Candela is the stunning new full-length from Mice Parade, a bright and vivd LP that omniverously references source material from across the globe and rebuilds it all into the distinctive, inimitable voice that Mice Parade has come to represent. Generally regarded as the solo project of New York’s Adam Pierce – though Pierce often engages carefully-selected guest musicians for each new release – Mice Parade is now in its second decade: musically developing, its personnel expanding and shrinking, and its influences and marker points becoming increasingly varied and widespread. Candela is the seventh album to bear the Mice Parade name, and marks an exciting new stop-off in the band’s already musically greedy history.

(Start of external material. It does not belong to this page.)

[7.7322, -1.6567, 10.3975], [5.3968, -3.3099, 10.7856], [15.6824, 0.6604, 11.4326], [8.5957, -2.355, 12.9742], [7.7243, -4.9837, 13.7997], [14.7104, -0.0781, 14.0], [6.3355, -2.6368, 14.6854]]}}}, "across [001]": {"the hops in one period of r²SCAN's route, each in some orientation and sense": [3, 2], "limiting hop": {"r²SCAN": 3, "PBEsol": 3, "RPBE": 3}, "migration barrier, eV": {"r²SCAN": 2.08, "PBEsol": 2.23, "RPBE": 1.92, "spread": "0.31 eV, or 15% of their mean size"}, "activation energy, with its formation, eV": {"r²SCAN": 2.74, "PBEsol": 2.91, "RPBE": 2.46, "spread": "0.44 eV, or 16% of their mean size"}, "rates": {"r²SCAN unstable mode, i THz": 2.9, "r²SCAN Vineyard prefactor from form 1, in the fixed cell, THz": 4.4, "log10 of the passages over one such saddle each way, per second, over the number of defects in the lowest form": {"100 °C": {"r²SCAN": -15.5, "PBEsol": -17.5, "RPBE": -13.3, "spread": 4.2}, "300 °C": {"r²SCAN": -5.7, "PBEsol": -7.0, "RPBE": -4.2, "spread": 2.8}, "400 °C": {"r²SCAN": -3.0, "PBEsol": -4.1, "RPBE": -1.7, "spread": 2.4}}}, "log10 of the defect's own diffusion coefficient at 300 °C, in cm²/s": {"r²SCAN": -20.0, "PBEsol": -21.4, "RPBE": -18.6}, "log10 of δD, in cm³/s": {"100 °C": {"r²SCAN": -47.3, "PBEsol": -49.6, "RPBE": -43.6, "spread": 6.0}, "300 °C": {"r²SCAN": -34.4, "PBEsol": -35.9, "RPBE": -32.0, "spread": 3.9}, "400 °C": {"r²SCAN": -30.8, "PBEsol": -32.1, "RPBE": -28.8, "spread": 3.3}}, "limiting saddle, in r²SCAN": {"moving atoms": [{"element": "Si", "off the straight line": 0.96, "neighbours": {"Rh": "1 at 2.24, 1 at 2.29", "Si": "1 at 2.81"}, "Bader charge": 0.78}], "structure": {"elements, in order": "Si20Rh20Si23Rh28", "positions": [[10.1055, -4.3576, 6.5], [12.447, -0.6094, 8.1556], [13.3087, -3.3113, 8.765], [10.9673, -4.967, 9.2019], [10.1055, -1.0463, 9.8113], [5.4227, 2.265, 6.5], [17.1299, -0.6094, 8.1556], [8.6259, 3.3113, 8.765], [6.2845, 1.6556, 9.2019], [14.7884, -1.0463, 9.8113], [10.1055, 2.265, 6.5], [3.0813, -0.6094, 8.1556], [13.3087, 3.3113, 8.765], [10.9673, 1.6556, 9.2019], [10.1055, 5.5763, 9.8113], [14.7884, 2.265, 6.5], [7.7642, -0.6094, 8.1556], [8.6259, -3.3113, 8.765], [15.6502, 1.6556, 9.2019], [5.4227, -1.0463, 9.8113], [13.3339, -2.3007, 6.5], [3.056, 1.6556, 7.145], [0.7146, 0.0, 7.5106], [10.9925, -2.6663, 8.1556], [3.9682, 1.0106, 9.8113], [8.6511, 4.3219, 6.5], [7.7389, 1.6556, 7.145], [5.3975, 0.0, 7.5106], [6.3097, 3.9563, 8.1556], [8.6511, 1.0106, 9.8113], [3.9682, -2.3007, 6.5], [12.4217, 1.6556, 7.145], [10.0803, 0.0, 7.5106], [10.9925, 3.9563, 8.1556], [13.3339, 1.0106, 9.8113], [8.6511, -2.3007, 6.5], [7.7389, -4.967, 7.145], [14.7632, 0.0, 7.5106], [6.3097, -2.6663, 8.1556], [8.6511, -5.612, 9.8113], [12.4519, -3.9231, 11.461], [3.914, 0.0194, 12.149], [10.9466, -1.6915, 12.528], [10.0852, -4.4286, 13.287], [12.3826, -0.6783, 14.6103], [7.7567, 2.6703, 11.4483], [8.6097,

Though Candela is named after a late-night bar in Madrid (known as a flamenco Mecca) with a colourful history, it will come as no surprise to followers of the band that Adam Pierce is a formally schooled ethnomusicologist. Previous Mice Parade palettes have borrowed elements of sound from West African Highlife, Brazilian Jazz, Eastern chord patterns and scales, Latin percussive timbres and rhythms, among countless other unexpected sources. It is all indelibly bound together as the band’s personality and magnetism: each new release runs like a personal, geographical study of Pierce’s voluminous knowledge of music from across the world and his enthusiasm for unusual sounds and virtuoso performing. We have read – in notes for earlier releases – references to Bola Sete, Paco de Lucia, Tsegue-Maryam Guebrou, Brian Eno, Buddy Rich, Can, My Bloody Valentine alongside innumerable further names.

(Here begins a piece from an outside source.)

{"relaxed_in": "r²SCAN+rVV10", "relaxed_by": "our DFT code", "cell": {"a": 3.17, "c": 12.494}, "sites": [["W", "2c", "1/3", "2/3", 0.25], ["S", "4f", "1/3", "2/3", 0.6249]], "starting_structure": "a measured one from the Crystallography Open Database"}, "defect_in_r²SCAN+rVV10": {"supercell_vectors_Å": [[9.511, 0.0, 0.0], [4.756, 8.237, 0.0], [0.0, 0.0, 12.494]], "the_16_nearest_atoms_from_the_guest_by_charge_Å": {"-1": [["W", -1.6, -0.93, 2.0], ["W", 1.62, -0.93, 2.0], ["W", 0.0, 1.86, 2.0], ["S", 1.58, 2.75, 0.44], ["S", 3.17, -0.01, 0.44], ["S", -3.18, -0.01, 0.44], ["S", -1.59, 2.75, 0.45], ["S", -1.6, -2.76, 0.44], ["S", 1.59, -2.77, 0.45], ["S", 0.0, 1.83, -2.76], ["S", -1.59, -0.92, -2.76], ["S", 1.59, -0.92, -2.76], ["S", 0.0, -0.01, 3.5], ["W", -3.17, 1.83, 2.0], ["W", 3.18, 1.83, 2.0], ["W", 0.0, -3.67, 2.0]]}}}, "notes": {"on all the methods": ["Charges from +1 to −1 were calculated, in a supercell of 54 atoms whose images lie 9.5 Å apart. There, at one mean-value k-point, away from Γ, VASP relaxed 22 defect structures with PBEsol, and then, with r²SCAN+rVV10, the best at each charge that the defect held. A relaxation stops, often at its first step in the second functional, once it is predicted to gain under 4 meV more in the first or 8 meV in the second, and that gain is counted. One that runs out of steps may have up to 50 meV left. The size correction (after Kumagai and Oba) uses a static permittivity of 5.4 to 13.3 by axis. Of the structures in PBEsol, 12 began from random distortions, at charges of +1, 0 and −1. Where PBEsol left other forms near the best there, the lowest few were relaxed in r²SCAN+rVV10 too. That stage found no clearly lower state that is counted.", "Each layer's mean position in its plane was held, since in a supercell one defect can make whole layers slide, as it couldn't in a large crystal.", "Only the nearest neighbours are listed, so longer bonds may be left out.", "Every value leaves out spin–orbit coupling, which in r²SCAN+rVV10 narrows the host's gap by 0.05 eV (4%).", "The host was relaxed with its symmetry kept. On a coarser k-mesh that both codes took, VASP's gap with the supercell's PAW files differs from our DFT code's in HSE06 by +0.033 eV (+2.1%), and in DD-RSH-CAM by +0.042 eV (+2.6%). The conduction-band bottom is set by our DFT code's gap, so depths below it from VASP's cells would change by as much against VASP's own.", "DD-RSH-CAM's share of exact exchange comes from the electronic permittivity in r²SCAN, and wasn't made self-consistent. Fitted to the screening in the random-phase approximation on r²SCAN's bands, its inverse range is 1.40 Å⁻¹.", "The search can still miss a lower structure. In 91 settled defects of a random sample, twelve further random starting structures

A richly-produced home recording at Pierce’s converted house studio in upstate New York (described by Pierce as “a cozy place at the edge of a forest” which over the last two years has also served Animal Collective, Frightened Rabbit, Tom Brosseau, Ensemble and others in various capacities), Candela represents at once Mice Parade’s most adventurous release and its closest to pure pop music. From the dense, rhythmically-intense ‘Currents’ (featuring Temporary Residence’s Caroline Lufkin), and its funk brio to ‘Pretending’s devestatingly pretty drumkit / electric guitar interplay (Pierce is a hugely accomplished percussionist, flamenco guitar player and general multi-instrumentalist), there are heady moments of pop brilliance amongst abstract, restrained eloquence. A rare record that reveals more with each listen, the ear is piqued by contrasting elements on every run through the length of each track: a melody line here, percussion pattern here, a melancholic and startlingly visual lyrical phrase elsewhere.
Candela was mixed and recorded by Pierce with the assistance of Jeremy Backofen (Felice Brothers).